Import PDF Tables in Power BI & Python
One of the best things that have happened to Power BI is the addition of Python scripting options. There are a host of things that can be accomplished such as data imports, custom Python visuals, and advanced data cleansing. For this tutorial, I am going to show you how to import PDF tables into Power BI with the help of Python. You will be able to do this with 2 lines of code!
You will need to have Python installed on your PC. If you haven’t done so, I highly recommend using the Anaconda installation package. This is a very simple way to keep your Python modules maintained. You will also need to load install Tabula.
You can install Tabula by simply using the following line in your Anaconda Prompt. Check out how to install Anaconda.
conda install -c conda-forge tabula-py
Before getting started. I wanted to give you non-python users some quick context to what we are doing. Tabula is a Python library that allows you extra tables from a PDF. The read_pdf function from tabula has several arguments for the first test we just need to enter the path of where you have saved the PDF. This will pull in the table from the first page of the PDF
In order for this function to load the table in question, you need to save it as a variable. I am going to use the word “data” to save it as. So you would save it as shown below:
data = read_pdf('C:\\...pdf')
How to Load PDF Tables into Power BI with Python
- Click Get Data
- Navigate to the Python Script (Get Data > More > Other > Python Script) or simply type “python” in the search bar after clicking More.
- Once initiating, you will get the scripting window.
- Simply copy the following text into your the scripting window.
from tabula import read_pdf
data = read_pdf('C:\\Users\science.pdf')
- Choose the table and import into the data model.
What if your PDF table is not on the first page?
To pull in a table that is not on the second page you simply need to add one more argument to your function. This is the “pages” argument. You can simply add this after the path argument.
data = read_pdf('C:\\Users\science.pdf',pages='2')

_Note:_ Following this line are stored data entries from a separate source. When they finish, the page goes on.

DFT results

Calculations on La4GeCBi (Cmcm) with r²SCAN yield a formation energy per atom of -0.72 eV atom⁻¹.
With r²SCAN, we obtain for NbIr2Zn (I4/mmm) a bare Drude plasma energy of 5.48 eV, a smallest principal Drude plasma energy ħω_p of 3.35 eV, a lowest-energy plasmon of 14.20 eV, a solar absorptance of an opaque sample of 43 %, a daylight transmittance of a 10 nm film of 16 % and a spectral width of the indefinite-permittivity range of 0.72 eV.
With r2SCAN+rVV10, we obtain for Rb3Sn4Br12 (Im-3) a DOS at EF with SOC of 0.14 per eV per atom.
With r2SCAN+rVV10, we obtain for K2AgU3S8 (Cm) a minimum silver–sulfur bond distance d_min of 2.57 angstrom, a minimum uranium–sulfur bond distance d_min of 2.64 angstrom and a minimum potassium–sulfur bond distance d_min of 3.13 angstrom.
With r²SCAN, we obtain for Sc5Ni9Si7 (P-6) a bare plasma frequency ωpl of 1.32 eV, a root mean square (RMS) electron velocity on the Fermi surface of 1.64 ×10⁵ m/s, a ρ0 × λ of 50.3 ×10⁻¹⁶ Ω m², an ωp,min of 1.20 eV, a ħω_p (max) of 1.53 eV and a ρλ along the most favorable axis of 36.8 ×10⁻¹⁶ Ω m².
Calculations on PdTi3S6 (R-3) with r²SCAN yield an ε″ (interband, 0.5 eV) of 29, an ε″ (interband, 0.75 eV) of 24, an ε″ (interband, 1 eV) of 23, an ε″ (interband, 1.25 eV) of 15, an ε″ (interband, 1.5 eV) of 11 and an ε″ (interband, 2 eV) of 13.
Calculations on SrLa3Mn3CrO12 (R3) with r2SCAN+U yield an onset of opposite-spin states below the top of the valence band of 0.80 eV and an onset of opposite-spin states above the bottom of the conduction band of 1.57 eV.
Calculations on Mg4Al5 (P63/mmc) with r²SCAN yield a CIELAB lightness L* of 91, an a* of 0.00, a b* of 2 and a C* of 2.
With r²SCAN, we obtain for Nb4FeBi2 (I4/mcm) a size of the spin moment per iron atom with spin-orbit interaction included of 2.45 μ_B.
Calculations on CsCuHfTe3 (P21/m) with r2SCAN+rVV10 yield a minimum copper–tellurium bond distance d_min of 2.61 angstrom, a minimum hafnium–tellurium bond distance d_min of 2.79 angstrom and a minimum cesium–tellurium bond distance d_min of 3.74 angstrom.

This will allow you to bring the table that is located on the second page of your PDF report.
What if you have multiple tables on a single page?
If you have multiple tables on a single page, to bring in each of those tables requires you to use the “mutiple_tables=True” argument in your function. The second requirement is that you name each table with a variable. For example, if I have 2 tables on page 2, the code would look like the following:
data,data2 = read_pdf('C:\\Users\science.pdf',pages='2',multiple_tables=True)
This would present two tables named data and data2